Artist's impression of the heart of a quasar, where a black hole is hidden in a disk of gas and dust. Credit: NASA Education and Public Outreach at Sonoma State University - Aurore Simonnet
For the first time, astronomers have weighed a black hole at the furthest reaches of the Universe. A team of astronomers from Canada and the United Kingdom studied infrared light from the most distant quasar known, and found that the quasar contains a black hole one quadrillion (1,000,000,000,000,000) times as massive as the Earth. The observations were made with the United Kingdom Infrared Telescope (UKIRT) in Hawaii, using the new UKIRT Imager Spectrometer (UIST) and are scheduled to be published today (March 20th) in the "Astrophysical Journal Letters" electronic edition.
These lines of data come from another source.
Calculated properties

formula	space group	method	remark	result	observed
Cd4As2Br3	Pa-3	revPBE	-	lattice parameter along the a axis 13.156 Å	a = 12.625 Å (150 K, diffraction)
B1 MnO	-	PBE0	-	lattice parameter along the a axis 4.429 Å	a = 4.43 Å (rock salt, powder, 293 K, paramagnetic)
CsCl-type CoAl	-	r²SCANh	-	lattice parameter along the a axis 2.850 Å	a = 2.863 Å (B2)
long-period superstructure ε-Cu3Sn	-	DFT-PBE	-	lattice parameter along the a axis 5.538 Å; lattice parameter b 48.610 Å; length of lattice vector c 4.339 Å	a = 5.52, b = 47.79, c = 4.333 Å (293 K, diffraction, on the paper's own axes)
Na3WO4Cl	P4/nmm	r²SCAN+D3	-	lattice parameter along the a axis 7.417 Å; length of lattice vector c 5.269 Å	a = 7.518, c = 5.36 Å (293 K, diffraction)
Ce7Ni3	P6_3mc	PBE+D3	it relaxed far from the starting structure	lattice parameter along the a axis 9.343 Å; length of lattice vector c 5.888 Å	-
MnP-type PdGe	-	DFT-PBEsol	-	lattice parameter along the a axis 5.734 Å; lattice parameter b 3.556 Å; length of lattice vector c 6.208 Å	a = 5.782, b = 3.481, c = 6.259 Å (diffraction, on the paper's own axes)
Cs2Hg6S7	P42nm	r²SCANh	-	lattice parameter along the a axis 14.120 Å; length of lattice vector c 4.203 Å	a = 14.063, c = 4.189 Å (215 K, diffraction)
Na2CdGe2S6	Cc	LAK	-	lattice parameter along the a axis 7.314 Å; lattice parameter b 12.757 Å; length of lattice vector c 11.756 Å; beta 97.91 degrees	-
filled skutterudite PrFe4P12	-	r²SCAN+rVV10	-	lattice parameter along the a axis 7.781 Å	a = 7.815 Å (filled skutterudite)
tugarinovite (MoO2)	-	vdW-DF2	-	lattice parameter along the a axis 5.675 Å; lattice parameter b 4.964 Å; length of lattice vector c 5.766 Å; beta 119.58 degrees	a = 4.86, c = 2.79 Å (distorted rutile, rutile-type tetragonal cell of distorted structure, on the paper's own axes)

Quasars are exceptionally luminous galaxies which are far brighter than can be explained by normal starlight. A quasar is powered by the release of gravitational energy as matter is pulled toward a supermassive black hole at its centre, a process called accretion. Their extreme brightness makes quasars visible at very great distances.

Team leader Dr. Chris Willott, from the National Research Council's Herzberg Institute of Astrophysics in Victoria, Canada, said "We looked at the most distant known quasar, SDSS J1148+5251, with UKIRT. We're seeing this quasar as it looked when its light was emitted 13 billion years ago, back when the Universe was only 6% of its current age."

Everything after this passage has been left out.